Jodie Comer comes to Broadway and turns up the heat in ‘Prima Facie’

NEW YORK — Jodie Comer doesn’t just take the stage. She consumes it.

In “Prima Facie,” she is, well, everything you could ask for from an actor, alone on that stage for 100 minutes, telling a tale with the urgency of a report from the rim of an active volcano.

The production is just that compelling in the Golden Theatre, where Suzie Miller’s rocket-propelled play marked its official Broadway opening Sunday night. Comer and director Justin Martin (fresh from his co-direction of the new American engagement of the refugee play “The Jungle”) inject supersonic dramatic fuel into the play, and it’s the kind of evening from which you don’t instantly rebound. You slowly recover.

Here the subject is sexual assault, but don’t think that you’re walking into a morality play.
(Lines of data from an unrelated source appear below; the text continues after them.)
DFT results

yttrium tantalum nitride (YTaN₂) [R3̄m, #166], (101̄0) slab, 3.7 Å film / r²SCAN / mean distance to the nearest neighbour: 2.103 Å / distance between the film's outermost nuclei: 4.704 Å / shortest distance between two atoms: 1.859 Å
ScAu3 [Pmmn], (100) surface, 7.2 Å film / LDA (remark: doubtful: it includes the strain energy of another functional's geometry) / surface energy: 1.36 J/m²
W-Rh-Al compound WRh₃Al₂, (101)-oriented slab, about 11 Å thick ({301} on the underlying tetragonal axes), with Co for the outermost Al / HSE06 / work function: 4.08 eV
ordered Hg₀.₅Zn₀.₅S [Cm, #8], (010) slab, 5.9 Å film / HISS / computed smallest direct gap: 2.851 eV
scheelite-type BaMoO₄, Fe-for-Mo substitution, 1 in 4 / r²SCAN / net spin moment of the cell: 1.997 μB / largest spin moment on one atom: 1.370 μB
orthorhombic InS [Pnnm, #58], Pd-for-S substitution, 1 in 16 / PBEsol / lattice constant a: 4.266 Å / lattice constant b: 10.68 Å / lattice constant c: 3.929 Å / mean distance from the doped site to its 3 nearest neighbours: 2.681 Å / change in volume per atom: -2.966 %
Sc-Fe-Co compound Sc₂FeCo₃ [R3̄m, #166] / BEEF-vdW / density of states within about 0.4 eV of the Fermi level: 0.977 states/eV per atom / spin polarisation near the Fermi level: -40.08 % / largest spin moment on one atom: 2.248 μB
GePd₅PtSi₂ [Amm2, #38], (010) slab, 22.3 Å film / HSE06 / work function: 4.63 eV
yttrium scandium gold germanide (YScAu₂Ge₂) [P3m1, #156], (112̄0) slab, 4.4 Å film / PET-MAD-S 1.6 (machine-learned potential) / surface energy: 1.25 J/m²
Ir2Pt [Cmcm], Co substituting for Pt, 1 in 12 / r2SCAN+rVV10 / density of states within about 0.4 eV of the Fermi level: 1.077 states/eV per atom / spin polarisation near the Fermi level: 2.02 % / largest spin moment on one atom: 2.143 μB
scandium bismuth telluride (Sc₂BiTe) [R3̄m, #166], (112̄0) slab, 4.2 Å film / HSE06 / work function: 3.50 eV
manganese ruthenium cobalt silicide (MnRuCoSi) [F4̄3m, #216], (110) slab, 4.0 Å film / PBEsol / surface energy: 2.43 J/m²
scandium copper selenide (ScCuSe₂) [P2/m, #10] / PBEsol / bulk modulus: 67 GPa
Ti3Ta [Imm2] / r²SCAN / lattice constant a: 2.813 Å / lattice constant b: 9.429 Å / lattice constant c: 5.273 Å / density: 7.708 g/cm³ / mean distance to the nearest neighbour: 2.765 Å / shortest distance between two atoms: 2.759 Å
rhodium zinc germanide (Rh₂ZnGe) [P4/mmm, #123], (110) slab, 6.4 Å film / HSEsol / computed band gap: 0.00 eV
Au-Ag-Zn-Al compound Au₄AgZn₂Al [R3̄m, #166] / BEEF-vdW / density of states within about 0.4 eV of the Fermi level: 0.264 states/eV per atom
sodium iron fluoride (NaFeF₃) [Pnma, #62] / WC / density of states within about 0.4 eV of the Fermi level: 0.615 states/eV per atom / spin polarisation near the Fermi level: -100 % / largest spin moment on one atom: 3.666 μB [experimental value: ordered moment = 4.25 μB (for Fe, at 2 K, by neutron diffraction, on a powder)]
Ru-Co-Cu compound RuCoCu, (101̄0)-oriented slab, about 9 Å thick, with Ni for the outermost Cu / HISS (remark: doubtful) / work function: 4.29 eV
La-Pd-Ag compound LaPd₄Ag₂ [I4/mmm, #139] / HSE06 / density of states within about 0.4 eV of the Fermi level: 0.296 states/eV per atom
zirconium molybdenum selenide (ZrMoSe₄), freestanding sheet / LDA / ionization potential: 6.18 eV
titanium vanadium tin sulfide (TiVSnS₆) [R3, #146], freestanding sheet, 1 layer / vdW-DF3-opt1 / density of states within about 0.2 eV of the Fermi level: 0.325 states/eV per atom
NaBi2TaO6 [R3], neutral Ta vacancy, 40-atom cell / LDA (remark: doubtful) / net spin moment of the cell: 0.000 μB / largest spin moment on one atom: 0.000 μB
lead tin telluride (PbSn₂Te₃) [Immm, #71] / LDA / computed band gap: 0.15 eV
Al [P4₁32, #213], Zn at a substitutional site (site 1 of 2), 1 in 40 / r2SCAN-L (remark: doubtful) / density of states within about 0.4 eV of the Fermi level: 0.389 states/eV per atom
Rh-Cu-Al compound Rh₅CuAl₆ [Immm, #71], (001) slab, 6.4 Å film / r2SCAN+rVV10+SOC / work function: 4.89 eV
Nb4WMo3 [P4/mmm], Cr substituting for Mo (site 1 of 2), 1 in 12 / r²SCAN / lattice constant a: 3.214 Å / lattice constant c: 12.86 Å / mean distance from the doped site to its 8 nearest neighbours: 2.758 Å / change in volume per atom: -0.669 %
Sr2Ir2InSi [P4mm], Hf substituting for Sr (9-fold site), 1 in 8 / LDA (remark: doubtful: it includes the strain energy of another functional's geometry) / substitution energy: 0.65 eV
OSr₂Te [P4/nmm, #129], neutral native O interstitial, 32-atom cell / LMBJ / computed widest gap near the Fermi level: 2.421 eV / computed gap between filled and empty levels: 2.421 eV
Al₅As₆Ga₂P [Cm, #8] / r2SCANh / computed widest gap near the Fermi level: 2.191 eV / computed gap between filled and empty levels: 2.191 eV
aluminum germanide (Al₆Ge₅) [R3̄c, #167], Mo-for-Al substitution, 1 in 24 / r2SCAN+D3(BJ)+SOC (remark: doubtful: it includes the strain energy of another functional's geometry) / substitution energy: 2.28 eV
scandium indium aluminum nitride (Sc₂In₃AlN₆) [Pmm2, #25], O-for-N substitution (site 4 of 6), 1 in 12 / r²SCAN / lattice constant a: 3.176 Å / lattice constant b: 4.585 Å / lattice constant c: 9.602 Å / mean distance from the doped site to its 6 nearest neighbours: 2.318 Å / change in volume per atom: 0.956 %
CsFe₂PSb [Cmcm, #63] / TM (remark: doubtful: it includes the strain energy of another functional's geometry) / energy of formation: -0.18 eV per atom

This is a crime procedural from the inside out, the inside being the life and career of a brash London barrister, a working-class woman from England’s North, who’s reached the top of her profession by dint of her work ethic and her wits. The twist engineered by Miller, a lawyer herself, concerns Comer’s Cambridge-trained Tessa defending men accused of perpetrating sexual violence against women.

Her not-always-admirable superpower is a cutlass-sharp courtroom prowess and understanding that the criminal justice system works against the victim. The law is her accomplice. She cuts holes in women’s accounts with the skill of a Savile Row tailor.
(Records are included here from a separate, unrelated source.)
First-principles data

| formula | space group | method | result |
|---|---|---|---|
| ScTiTa₂C₄ | No. 10 | r2SCAN | interband imaginary permittivity ε″ at 3 eV 14; interband imaginary permittivity ε″ at 5 eV 11 |
| WRu₃ | No. 139 | r2SCAN | interband imaginary permittivity ε″ at 3 eV 30; interband imaginary permittivity ε″ at 5 eV 11 |
| ScAgAu₃ | No. 8 | r2SCAN | interband imaginary permittivity ε″ at 0.5 eV 17; interband imaginary permittivity ε″ at 0.75 eV 10; interband imaginary permittivity ε″ at 1 eV 14; interband imaginary permittivity ε″ at 1.25 eV 27; interband imaginary permittivity ε″ at 1.5 eV 42; interband imaginary permittivity ε″ at 2 eV 23 |
| DyRu₂Si₂ | No. 139 | r2SCAN | interband imaginary permittivity ε″ at 3 eV 10; interband imaginary permittivity ε″ at 5 eV 9.0 |
| Sc₄NiGa₁₂ | No. 229 | r2SCAN | interband imaginary permittivity ε″ at 3 eV 19; interband imaginary permittivity ε″ at 5 eV 10 |
| Rh3Cu2Sb | P-3m1 | r2SCAN | interband imaginary permittivity ε″ at 0.5 eV 37; interband imaginary permittivity ε″ at 0.75 eV 34; interband imaginary permittivity ε″ at 1 eV 31; interband imaginary permittivity ε″ at 1.25 eV 27; interband imaginary permittivity ε″ at 1.5 eV 24; interband imaginary permittivity ε″ at 2 eV 21 |
| ScTe₃ | No. 63 | r2SCAN+rVV10 | interband imaginary permittivity ε″ at 3 eV 12; interband imaginary permittivity ε″ at 5 eV 4.9 |
| BaIr2Ga3 | Cmcm | r2SCAN | interband imaginary permittivity ε″ at 0.5 eV 51; interband imaginary permittivity ε″ at 0.75 eV 52; interband imaginary permittivity ε″ at 1 eV 42; interband imaginary permittivity ε″ at 1.25 eV 30; interband imaginary permittivity ε″ at 1.5 eV 23; interband imaginary permittivity ε″ at 2 eV 13 |
| Nb₂Ni₃Pt₄ | No. 12 | r2SCAN | interband imaginary permittivity ε″ at 3 eV 29; interband imaginary permittivity ε″ at 5 eV 8.3 |
| Ca5Au5Zn2 | C2/m | r2SCAN | interband imaginary permittivity ε″ at 3 eV 5.6; interband imaginary permittivity ε″ at 5 eV 4.7 |
| Rh₂SnSb | No. 26 | r2SCAN | interband imaginary permittivity ε″ at 0.5 eV 7.1; interband imaginary permittivity ε″ at 0.75 eV 14; interband imaginary permittivity ε″ at 1 eV 25; interband imaginary permittivity ε″ at 1.25 eV 27; interband imaginary permittivity ε″ at 1.5 eV 24; interband imaginary permittivity ε″ at 2 eV 22 |
| Hf₂W₃Si₄ | No. 14 | r2SCAN | interband imaginary permittivity ε″ at 0.5 eV 96; interband imaginary permittivity ε″ at 0.75 eV 59; interband imaginary permittivity ε″ at 1 eV 42; interband imaginary permittivity ε″ at 1.25 eV 33; interband imaginary permittivity ε″ at 1.5 eV 27; interband imaginary permittivity ε″ at 2 eV 20 |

Until, of course, the law is her adversary, after a night in which Tessa’s world collapses, and all of the codes she’s lived by come back to haunt her. The system now humiliates her, with skepticism and harrowing interrogations and threats to her livelihood, her safety, her pride. The contrast between the first and second halves of the play could not be starker. The fragile screen separating savvy high-flyer and bereft sufferer cracks, irrevocably.

I was captivated the first time I saw Comer perform this piece last year, in London’s West End. I was even more mesmerized the second time. The act is prodigious in every respect. Framed by set and costume designer Miriam Buether’s wall of case-filled binders — illuminated from time to time by Natasha Chivers as if they’re sacred manuscripts — Comer unspools Tessa’s nightmare at breakneck pace. A manic energy is apparent, a compulsion to relate the character’s experience with the precision of a member of London’s Inns of Court.
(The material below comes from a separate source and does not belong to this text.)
When CoSb2 (cobalt diantimonide) (No. 14) (temperature: 300) is calculated with Boltzmann equation in PET-MAD, on a structure that the potential relaxed and DFT didn't, the average lattice thermal conductivity at room temperature from the Boltzmann transport equation with a machine-learned potential is 12.83 W/(m·K), the maximum directional lattice thermal conductivity κ_lat at room temperature (BTE with MLIP force constants) is 15.78 W/(m·K), the smallest eigenvalue of κ_lat (ML potential, phonon BTE, T = 300 K) is 8.38 W/(m·K), the κL,max/κL,min at room temperature (MLIP, BTE) is 1.88, the directionally averaged lattice thermal conductivity κL of the isotopically pure crystal at room temperature from the phonon BTE with an ML potential is 12.95 W/(m·K) and the mean relative phonon linewidth at room temperature (BTE, machine-learning potential) is 0.62 %.

We ran Boltzmann equation in PET-MAD, on a structure that the potential relaxed and DFT didn't on In2Te3 (indium(III) telluride) (No. 160) (temperature: 300) and found that its average lattice thermal conductivity at room temperature from the Boltzmann transport equation with a machine-learned potential is 1.14 W/(m·K), its maximum directional lattice thermal conductivity κ_lat at room temperature (BTE with MLIP force constants) is 1.48 W/(m·K), its smallest eigenvalue of κ_lat (ML potential, phonon BTE, T = 300 K) is 0.46 W/(m·K), its κL,max/κL,min at room temperature (MLIP, BTE) is 3.23, its directionally averaged lattice thermal conductivity κL of the isotopically pure crystal at room temperature from the phonon BTE with an ML potential is 1.14 W/(m·K) and its mean relative phonon linewidth at room temperature (BTE, machine-learning potential) is 4.35 %. In the lab, In2Te3 (sphalerite (high-temperature form), F-43m) shows a thermal conductivity of 0.8 W/(m K) (approximate).

We ran Boltzmann equation in PET-MAD, on a structure that the potential relaxed and DFT didn't on Mg4GeSi (No. 166) (temperature: 300) and found that its average lattice thermal conductivity at room temperature from the Boltzmann transport equation with a machine-learned potential is 6.59 W/(m·K), its maximum directional lattice thermal conductivity κ_lat at room temperature (BTE with MLIP force constants) is 6.80 W/(m·K), its smallest eigenvalue of κ_lat (ML potential, phonon BTE, T = 300 K) is 6.18 W/(m·K), its κL,max/κL,min at room temperature (MLIP, BTE) is 1.10, its directionally averaged lattice thermal conductivity κL of the isotopically pure crystal at room temperature from the phonon BTE with an ML potential is 6.88 W/(m·K) and its mean relative phonon linewidth at room temperature (BTE, machine-learning potential) is 1.49 %.

When SnS (tin monosulfide) (No. 62) (temperature: 300) is calculated with Boltzmann equation in PET-MAD, on a structure that the potential relaxed and DFT didn't, the average lattice thermal conductivity at room temperature from the Boltzmann transport equation with a machine-learned potential is 2.27 W/(m·K), the maximum directional lattice thermal conductivity κ_lat at room temperature (BTE with MLIP force constants) is 4.04 W/(m·K), the smallest eigenvalue of κ_lat (ML potential, phonon BTE, T = 300 K) is 0.961 W/(m·K), the κL,max/κL,min at room temperature (MLIP, BTE) is 4.21, the directionally averaged lattice thermal conductivity κL of the isotopically pure crystal at room temperature from the phonon BTE with an ML potential is 2.31 W/(m·K) and the mean relative phonon linewidth at room temperature (BTE, machine-learning potential) is 2.42 %. Experimentally, it has a thermal conductivity of 2.42 W/(m K) (single crystal, 300 K, light flash and DSC).

When In4SnS4 (No. 205) (temperature: 300) is calculated with Boltzmann equation in PET-MAD, on a structure that the potential relaxed and DFT didn't, the average lattice thermal conductivity at room temperature from the Boltzmann transport equation with a machine-learned potential is 3.30 W/(m·K), the maximum directional lattice thermal conductivity κ_lat at room temperature (BTE with MLIP force constants) is 3.30 W/(m·K), the smallest eigenvalue of κ_lat (ML potential, phonon BTE, T = 300 K) is 3.30 W/(m·K), the κL,max/κL,min at room temperature (MLIP, BTE) is 1.00, the directionally averaged lattice thermal conductivity κL of the isotopically pure crystal at room temperature from the phonon BTE with an ML potential is 3.30 W/(m·K) and the mean relative phonon linewidth at room temperature (BTE, machine-learning potential) is 1.18 %.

The performance is relentless in the best sense, a portrayal shifting in accent and personality, as Comer is called on to embody investigating officers, relatives, colleagues. Best known for her role as diabolical Russian assassin Villanelle on “Killing Eve,” Comer is a protean presence with a gestural grace and an organic affinity for the stage. You’re beguiled into believing that there is nothing this actress can’t do.

Miller gives us just enough of an incidental primer on the British legal system to make us comfortable with how it diverges from U.S. courts; this principally entails grasping the distinction between solicitors and barristers, the latter being the superstar performers before judges. In popular culture (and for all I know, in real life) their ranks are male-dominated and impossibly macho, invested with the combined egos of heart surgeons and quarterbacks.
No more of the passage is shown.